The men were finally brought down the mountain by 8 p.m., according to state police. Their names were not available, but state police said they were unharmed.
Burdick said the Department of Conservation and Recreation used a Snowcat vehicle from the Clarksburg State Forest garage to rescue the two men. The vehicle has a heated cab.
For much of Saturday night and Sunday morning, temperatures were well south of zero throughout Berkshire County, according to the National Weather Service.
The weather got coldest in the early morning hours of Sunday, with temperatures, which were estimated on Friday to be in the minus-5 to minus-10 degree range, dropping far below that.
The towns of Adams and Windsor recorded lows of minus 21, with Otis and Great Barrington reporting minus 15 and Egremont minus 16.
Pittsfield Municipal Airport recorded a temperature of minus 19. The record for the coldest Feb. 14 ever was minus 20 in 1943.
This being the Berkshires, temperatures are expected to vault above freezing by Tuesday.
But there will be precipitation — light snow is expected Monday night, with anywhere from one to three inches forecast. As the weather warms, according to the NWS, the snow will turn over to sleet and freezing rain turning to just rain into Tuesday morning. Temperatures are expected to rise into the mid-40s on Tuesday.

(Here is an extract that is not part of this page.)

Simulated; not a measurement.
{"formula": "Yb2GeS4", "space_group": "P2_1/m", "property": "effective masses", "method": {"name": "r²SCAN without spin–orbit coupling or phonons, as the bare bands' conductivity masses, averaged over each edge's carriers at 300 K", "program": "The DFT code and BoltzTraP2 26.3.1", "known_error": "Our tests don't cover masses that fail their checks, or that are from a gap under 0.1 eV."}, "notes": ["Carrier masses, by BoltzTraP2 on the DFT code's bands in r²SCAN without spin–orbit coupling, whose gap is 0.10 eV. They are averaged over the carriers in all of a band edge's valleys at 300 K, with one relaxation time. Below, k is in the reciprocal axes of the conventional cell. The figures in these notes are only a guide, and aren't given as values.", "Values are capped at 50 mₑ. A heavier mass is only rough, and the interpolation's noise can make it far too light.", "r²SCAN puts ytterbium's filled 4f states too high, so the holes here may be theirs where a real crystal's aren't.", "The remaining notes are on the crystal's structure and ground state.", "A real form can lie above another if it is made at high pressure or temperature. DFT can also misrank two forms, as r²SCAN puts rutile above anatase, and hcp Co above bcc.", "r²SCAN binds trivalent Yb too weakly, by about 0.6 eV for each Yb atom beyond its usual error, and divalent YbCl₂ by 0.4, in our tests against measurement.", "r²SCAN puts ytterbium's filled 4f states too high, so the real gap may be much wider than r²SCAN's."], "caution": "Some of these results are doubtful; see the notes after them.", "values": {"electron_mass_mₑ": null, "hole_mass_mₑ": null}, "structure": {"cell": {"a": 6.497, "b": 6.621, "c": 7.613, "beta": 107.28}, "sites": [["Yb", "2e", 0.2215, 0.25, 0.0563], ["Yb", "2e", 0.2389, 0.25, 0.5584], ["Ge", "2e", 0.7528, 0.25, 0.1905], ["S", "2e", 0.5626, 0.25, 0.3871], ["S", "2e", 0.5646, 0.25, 0.897], ["S", "4f", 0.0088, 0.0023, 0.7487]], "relaxed_in": "r²SCAN", "starting_structure": "a calculated one from the Materials Project"}, "ground_state": {"method": "r²SCAN", "program": "dft", "energy_above_hull_meV_per_atom": 112, "magnetic_order": "none"}, "notes_on_the_results": {"notes": ["Electrons, whose edge lies at the zone-boundary point k = (0.5, 0, 0): 0.65 mₑ along c, 0.83 along b and 0.98 normal to the bc plane, with a harmonic mean of 0.80. Their density-of-states mass, with all bands and valleys, is 0.89 mₑ. At the edge's own wavevector, the next band lies 0.15 eV higher. Among the states within 0.1 eV of the edge, that vertical distance falls to about 0.09 eV.", "Holes, whose edge lies at Γ: 110 mₑ along b, 300 along c and 570 normal to the bc plane, with a harmonic mean of 210. Their density-of-states mass, with all bands and valleys, is 52 mₑ. At the edge's own wavevector, the next band lies 0.03 eV lower. Among the states within 0.1 eV of the edge, that vertical distance falls to zero.", "With a gap under 0.1 eV the masses are unsure, since a slight error in the levels could close it, or change a light mass greatly.", "The remaining notes are on the crystal's structure and ground state.", "Another structure of this formula, one built by analogy with a form of Ca₂GeS₄, in space group Pnma, lies 103 meV per atom below the crystal."]}, "run_times": {"this_property": ["r²SCAN single point with band energies, 5 runs (14 atoms, 72 k-points): from 17 s (bands at 53 k-points) to 47 s (bands at 320 k-points) on 16 vCPUs (AMD EPYC), summing to 3.0 min.", "BoltzTraP2, band interpolation and Boltzmann transport (14 atoms, 31 bands, 526 irreducible k-points): 11 s on 4 vCPUs (Intel Xeon).", "Together these used 49 vCPU-minutes."]}}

Also in North Adams, police reported water lines on the Williamstown-North Adams town lines were frozen Sunday morning, while several private residences also had frozen pipe issues.
Burdick said the fire department or DPW workers were called out about 10 times total on Saturday night and Sunday morning.
"They've been fairly busy for a few hours," he said.
The Cumberland Farms on Curran Highway was closed briefly when the heating system malfunctioned because of the cold — it reopened by early afternoon, said Burdick.
In Pittsfield, the Stop and Shop on Dan Fox Drive was closed briefly to clean up after pipes burst in the store.
Tenants in the apartments at Rose Manor on Elberon Drive were without heat for several hours. A woman for the Pittsfield Housing Authority's answering service did not have details, but said calls have been coming in regularly for several hours. The PHAs maintenance crews, she said, "have been out."
The facility has 152 elderly apartments.
In Great Barrington, the bitter cold set off several fire alarms, but there were no issues with frozen pipes.
"Some of the buildings are so old, that when it gets this cold, the foundations shift slightly, and some the alarms are sensitive enough to pick that up," said Great Barrington police officer James Bragdon. "We had several alarms, but no problem."